IT IS TIME to haul up that buy signal again ahead of the annual Lunar New Year rally on our stock market.

It is not a guaranteed rally of course. Some years it does not materialise. It is also not purely a Lunar New Year rally. It tends to start in early December and take in the Christmas season.

But it is still a definite phenomenon. On average over the past 25 years, the Hang Seng Index has risen by just over 20 per cent a year and two-thirds of that gain was made from early December to early February.

The first chart shows the trend of this average year. It starts on February 6 just as the rally peters out and assumes a starting base of 100 for the index on that date for each of those 25 years.

For the first two months after the rally the index tends to swing up and down a little but makes no real headway. This is followed by a period of steady gain that lasts until August and then the doldrums set in once more, with the index on balance losing ground in August and September. Share prices then firm a little as the countdown starts and somewhere between the beginning and middle of December the rocket blasts off again.

Why? I don't know. The traditional reasoning has it that this period represents bonus time and people are also in a happier mood as the new year approaches. It is undoubtedly part of the reason but whether it explains the rally entirely is another question. Let psychologists debate it.

However, having done all the major work of setting up the spreadsheet last year, I had a bit more time on my hands to see whether it applies to other markets too. The second chart shows the average years for the Straits Times 55 Index in Singapore since 1986 and the S&P 500 Index in the United States since 1976.

There is clearly a Lunar New Year rally in Singapore also and it starts at roughly the same time, although it does not lift prices as much as in Hong Kong. Notice that Singapore's average annual gain is less than half of Hong Kong's.
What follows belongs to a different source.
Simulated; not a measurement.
{"formula": "Fe5Al8", "space_group": "I-43m", "property": "magnetic ground state among collinear orders", "method": {"name": "r²SCAN", "program": "dft", "known_error": "On metals of V to Ni other than oxides and halides in our tests, it told rightly whether a magnet has a net moment or is an antiferromagnet in 82 of 96, made strong magnets' net moments 14% too large on average, and gave moments to 13 of 22 that have no magnetic order."}, "notes": ["The moments are spins alone, and a site's is that within a sphere whose radius is about 0.4 of its atom's shortest bond.", "A label such as Fe1 counts that element's sites, in the structure's order.", "r²SCAN puts the magnetic metals Cr, Fe and Co too low in energy beside many of their compounds, so one that has been made can seem unstable, most of all where that element is among its competing phases.", "r²SCAN can give a metal moments that are too large, or that the real one lacks, and can choose the wrong order."], "caution": "Some of these results are doubtful; see the notes after them.", "values": {"magnetic_order": "antiferromagnetic", "kind_of_order_is_decided_in_this_method": true, "net_moment_μB_per_formula_unit": 0.0, "site_moments_μB": {"Fe1": [2.0, -2.0], "Fe2": [2.39, -2.39], "Al1": [0.08, -0.08]}, "list_of_orders": [{"order": "the ground state's order (spins opposed in none of the Fe2–Fe2 pairs at 2.48 Å, none of the Fe1–Fe2 pairs at 2.67 Å and all at 4.13 Å)", "energy_meV_per_magnetic_atom": -26}, {"order": "parallel spins", "energy_meV_per_magnetic_atom": 0}, {"order": "spins opposed in none of the Fe2–Fe2 pairs at 2.48 Å, 1/3 of the Fe1–Fe2 pairs at 2.67 Å and 1/3 at 4.13 Å", "energy_meV_per_magnetic_atom": 81}, {"order": "spins opposed in all of the Fe2–Fe2 pairs at 2.48 Å, 1/4 of the Fe1–Fe2 pairs at 2.67 Å and 3/4 at 4.13 Å", "energy_meV_per_magnetic_atom": 163}]}, "structure": {"cell": {"a": 8.81}, "sites": [["Fe", "8c", 0.1687, 0.1687, 0.1687], ["Fe", "12e", 0.3592, 0, 0], ["Al", "8c", 0.3945, 0.3945, 0.3945], ["Al", "24g", 0.1893, 0.1893, 0.4619]], "relaxed_in": "r²SCAN", "starting_structure": "a calculated one from the Materials Project"}, "ground_state": {"method": "r²SCAN", "program": "dft", "energy_above_hull_meV_per_atom": 43}, "notes_on_the_results": {"notes": ["By their coarse meshes of k-points, the list's energies can be several meV off.", "Spins are parallel out to 2.69 Å, and opposed in all of the Fe1–Fe2 pairs at 4.13 Å and in none of the Fe1–Fe1 pairs at 4.20 Å.", "This is the lowest state found from 52 collinear starts. The list's distances and energies, per Fe, are from rougher runs with fewer k-points, on the structure relaxed from parallel spins. With the two compared states relaxed and with the full k-points, this state lies 31 meV per Fe below parallel spins. The list leaves out further states, from +93 up."]}}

Singapore also shows the slack two months after Lunar New Year, the steady gain up to August and the retreat of share prices thereafter, although in Singapore's case it is a more pronounced retreat and lasts longer.

But share prices in the US also tend to perform most strongly during a period from November to early February. Lunar New Year clearly cannot be the explanation here. We shall need another theory.

Note that the late summer doldrums is a fact of life in the US as well. US share prices generally tend to rise from April to August and then go flat or down until late October.

Remember, however, that these charts represent average years. They may give an ancillary clue to timing entries and exits from the stock market but Sod's Law is sure to operate if you rely on them to the exclusion of other timing signals. The year you do it will be the year that things go the other way. Doesn't investment always work like that?